When you become a writer, it sometimes spoils reading for you. It's hard to turn off the voice inside that notices little things... the voice that wishes the author had tilted just a bit and gone a different way. Then there is the shouting during the truly awful books that make you wish you could bleach your brain or poke out your eyes.
Then, there are the unicorns... the mythical creatures so rare that when you find them you want to point them out to everyone--those books... THE BOOKS. You know which ones I'm talking about. The ones that don't require you to say, "It's really good other than...." when you recommend them. The ones that you just want to run and buy more copies to stick under your pillow and hopefully osmosify into your brain. (I can make up words like that--I'm a writer.)

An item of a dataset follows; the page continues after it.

Simulation summary

Formula & Space group & System & Functional & Remark & Result \\
\hline
Cl substituting on the Mo site at the (211) twin interface in C11b-type MoSi2 & - & X_Mo substitutional at the GB, distance to GB plane 1.5 Å, one X atom per 0.85 nm² & r2SCAN & not checked against measurements; the solute relaxes over 1 Å off that site & segregation energy relative to a substitutional site in bulk MoSi2 (negative = favorable segregation) -2.58 eV \\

These rare creatures make your heart sing... they make you believe that it's not just the trends being published... they make you shiver and dream of someday writing something even half as good. They make you wish that books never ended and a new page would show up tomorrow in the story. Or maybe you feel so satisfied with the ending you reread it again and again. They are the unicorn books.
When you become a writer, these books become even more rare. You know there is a man behind the curtain, and it's sometimes hard to lose yourself in a book like you once did. It's hard to not see the hand of the writer when you're reading.

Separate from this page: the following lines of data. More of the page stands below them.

compound	symmetry	system	functional	remark	result	lab value
rhombohedral ordered Sn$_{0.2}$Ge$_{0.8}$	R3m	-	HSE06	doubtful: the step to a band edge, which was taken from another method's bands, may not hold here	computed band gap 0.00 eV	-
tetragonal C1 Hf3 N3 V1	I4mm	+1% biaxial strain in the (001) plane	PET-OMat-S (machine-learned potential)	-	E$_{strained}$ − E$_{unstrained}$ 3.820 meV atom⁻¹; mean in-plane stress (negative in compression) 5.264 GPa	-
monoclinic CuInW$_{2}$O$_{8}$ (copper indium tungsten oxide)	P2	-	WC	doubtful: it includes the strain energy of another functional's geometry	heat of formation -1.83 eV atom⁻¹	-
boron nitride	-	atomically thin sheet	HSE06	-	E$_{vac}$ − E$_{VBM}$ 6.58 eV	-
MgCdZnS3	P3m1	-1.2% biaxial strain in the (0001) plane	r2SCAN+D3(BJ)	-	computed lowest direct bandgap 2.098 eV	-
cubic perovskite calcium tin oxide	Pm-3m	-	PBE	-	mean atomic volume 13.4 Å³ per atom	volume 12.28 Å³/atom (diffraction)
trigonal CaAgGaSb$_{2}$ (calcium silver gallium antimonide)	P3m1	+1% biaxial strain in the (10-10) plane, other dimensions held	PBEsol	-	computed band gap 0.00 eV	-
tetragonal Pb1 Se2 Sn3 Te2	I4/mmm	-1.5% biaxial strain in the (001) plane	LDA	-	E$_{strained}$ − E$_{unstrained}$ 7.078 meV atom⁻¹; mean in-plane stress (negative in compression) -2.602 GPa	-
CdPbO$_{2}$ (cadmium lead oxide)	-	atomically thin sheet	rev-vdW-DF2	doubtful	E$_{vac}$ − E$_{VBM}$ 4.14 eV	-
cubic silver sulphide	Pn-3m	-	PBEsol	without LO-TO splitting	highest optical phonon frequency at Γ 380 cm⁻¹	-
orthorhombic OsMnO$_{4}$ (osmium manganese oxide)	Cmmm	-	RPBE	doubtful: it relaxed to a cell whose proportions differ from the given one's by over 8%	computed band gap 0.00 eV	-
trigonal GaAl$_{2}$Sb$_{3}$ (gallium aluminum antimonide)	P3m1	-	HSE06@PBE	-	computed band gap 1.16 eV	-
ZrVRuSi2	I-4m2	-	SevenNet-0 (machine-learned potential)	-	Hill-averaged shear modulus G$_{H}$ 28.70 GPa; Young's modulus (Voigt–Reuss–Hill average) 81.76 GPa; elastic modulus C$_{11}$ 183.4 GPa; elastic modulus C$_{12}$ 175.9 GPa; elastic modulus C$_{13}$ 162.1 GPa; elastic modulus C$_{33}$ 270.4 GPa	-
tetragonal Ca$_{4}$Bi$_{2}$O (calcium bismuth oxide)	I4/mmm	-	r2SCAN	-	Hill-averaged shear modulus G$_{H}$ 33.87 GPa; Young's modulus (Voigt–Reuss–Hill average) 82.78 GPa; elastic modulus C$_{11}$ 102.6 GPa; elastic modulus C$_{12}$ 24.34 GPa; elastic modulus C$_{13}$ 26.67 GPa	-
monoclinic ordered Sn$_{0.25}$Si$_{0.25}$Ge$_{0.5}$	Pm	+2% uniaxial strain along [001], other dimensions held	PBEsol	-	E$_{strained}$ − E$_{unstrained}$ 3.667 meV atom⁻¹; σ (uniaxial, tension positive) 2.453 GPa	-
trigonal Fe-Co-Pd compound Fe$_{3}$Co$_{2}$Pd	P-3m1	-	r2SCAN	-	near-Fermi-level density of states (DOS, window half-width ≈ 0.2 eV) 0.956 states/eV per atom; spin polarization around the Fermi energy -71.87 %; maximum spin magnetic moment on a single atom 3.075 Bohr magnetons	-
hexagonal Co-Ni-Cu compound Co$_{2}$NiCu	P-6m2	-	PBE	-	lattice constant a 2.497 angstrom; lattice constant c 8.274 angstrom; crystal density 8.926 g/cm^3; average distance from each atom to its closest neighbor 2.477 angstrom	-
Na5Cl4Br	R-3m	+1.2% biaxial strain in the (0001) plane	PET-MAD-S 1.6+D3(BJ) (machine-learned potential)	-	E$_{strained}$ − E$_{unstrained}$ 0.875 meV atom⁻¹; mean in-plane stress (negative in compression) 0.518 GPa	-
trigonal K$_{3}$NaCr$_{2}$O$_{8}$ (potassium sodium chromium oxide)	P-3m1	-1% biaxial strain in the (10-10) plane	CHGNet 0.3.0 (machine-learned potential)	-	E$_{strained}$ − E$_{unstrained}$ 0.405 meV atom⁻¹; mean in-plane stress (negative in compression) -0.376 GPa	-
monoclinic Ge6 S1 Se3 Te2	C2/m	-	r2SCAN	-	mean atomic volume 23.4 Å³ per atom	-
orthorhombic Pb$_{2}$ZrSnO$_{6}$ (lead zirconium tin oxide)	Pmm2	-	PBEsol	-	average electron effective mass 0.35 mₑ	-
trigonal tin(IV) nitride	P31c	-	r2SCAN	-	Hill-averaged shear modulus G$_{H}$ 48.35 GPa; Young's modulus (Voigt–Reuss–Hill average) 128.6 GPa; elastic modulus C$_{11}$ 193.5 GPa; elastic modulus C$_{12}$ 96.24 GPa; elastic modulus C$_{13}$ 89.15 GPa	Sn3N4 (γ, spinel, Fd-3m): shear modulus 64 GPa (nanoindentation)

I'm almost afraid to pick up a book that someone else has recommended because I know it'll disappoint me. The books won't keep their promise clear to the end... or maybe they will... and I'll regret that too because it wasn't a promise worth keeping. I hate when low expectations are met almost more than when high expectations aren't.
Don't get me wrong, I read commercial fiction and romance books where the sole promise is that they'll entertain. They don't let me down, but they're not unicorn books for the most part. My expectation is that they'll make me happy for a few hours but I'll ultimately forget them and reread them in a year or so. Sometimes, they rise above that expectation. Mostly they don't, and that's okay because I've lost myself in an entertaining book for a few hours and I'm grateful.
The other beautiful thing about unicorn books when you find them as a writer is that you can talk about them. You can TALK about them. You don't have to watch what you say and worry that an author, their editor, their agent, or their fans are going to take issue with what you say. You can say exactly what you think.
So, what is this all leading up to?
I loved the book Coraline. (We read it for our book club read this last month.) I loved it to scary, creepy, weird little pieces. I'm sure it's not a unicorn for everyone, but it was for me. I just wanted to hug it and say, "YES! This is what writing should be about! This is a good book!" Some of the lines were so perfect. SO PERFECT!
I've read a few books recently that let me down--drastically--and I just thought, "How was this published?" It was good to read a book that lived up to its promise.
That's not the beginning or end of my unicorn list, of course, but it got me thinking about the topic of living up to the promise to your reader that you present on the first page or the expectations they have when they look at the cover.
Also, it would be cool one day to have someone think my book was a unicorn book... but anyway.
On the subject of writing, Sarah is still working on notes, so I'm off the hook for a bit. I opened up my Dystopian WIP and I'm thinking of... *gasp* plotting out the book, so I can pop in and out of it a bit more in the coming months. (I know. This sounds like crazy talk to me too.) I also figured out a way to address an issue in my book Re:Straint/the mutant thing. I hope I have anyway. So, it's revision and plotting for me this week... and hopefully I'll hear back from my betas on Curse Me A Story soon. Have a good day everyone!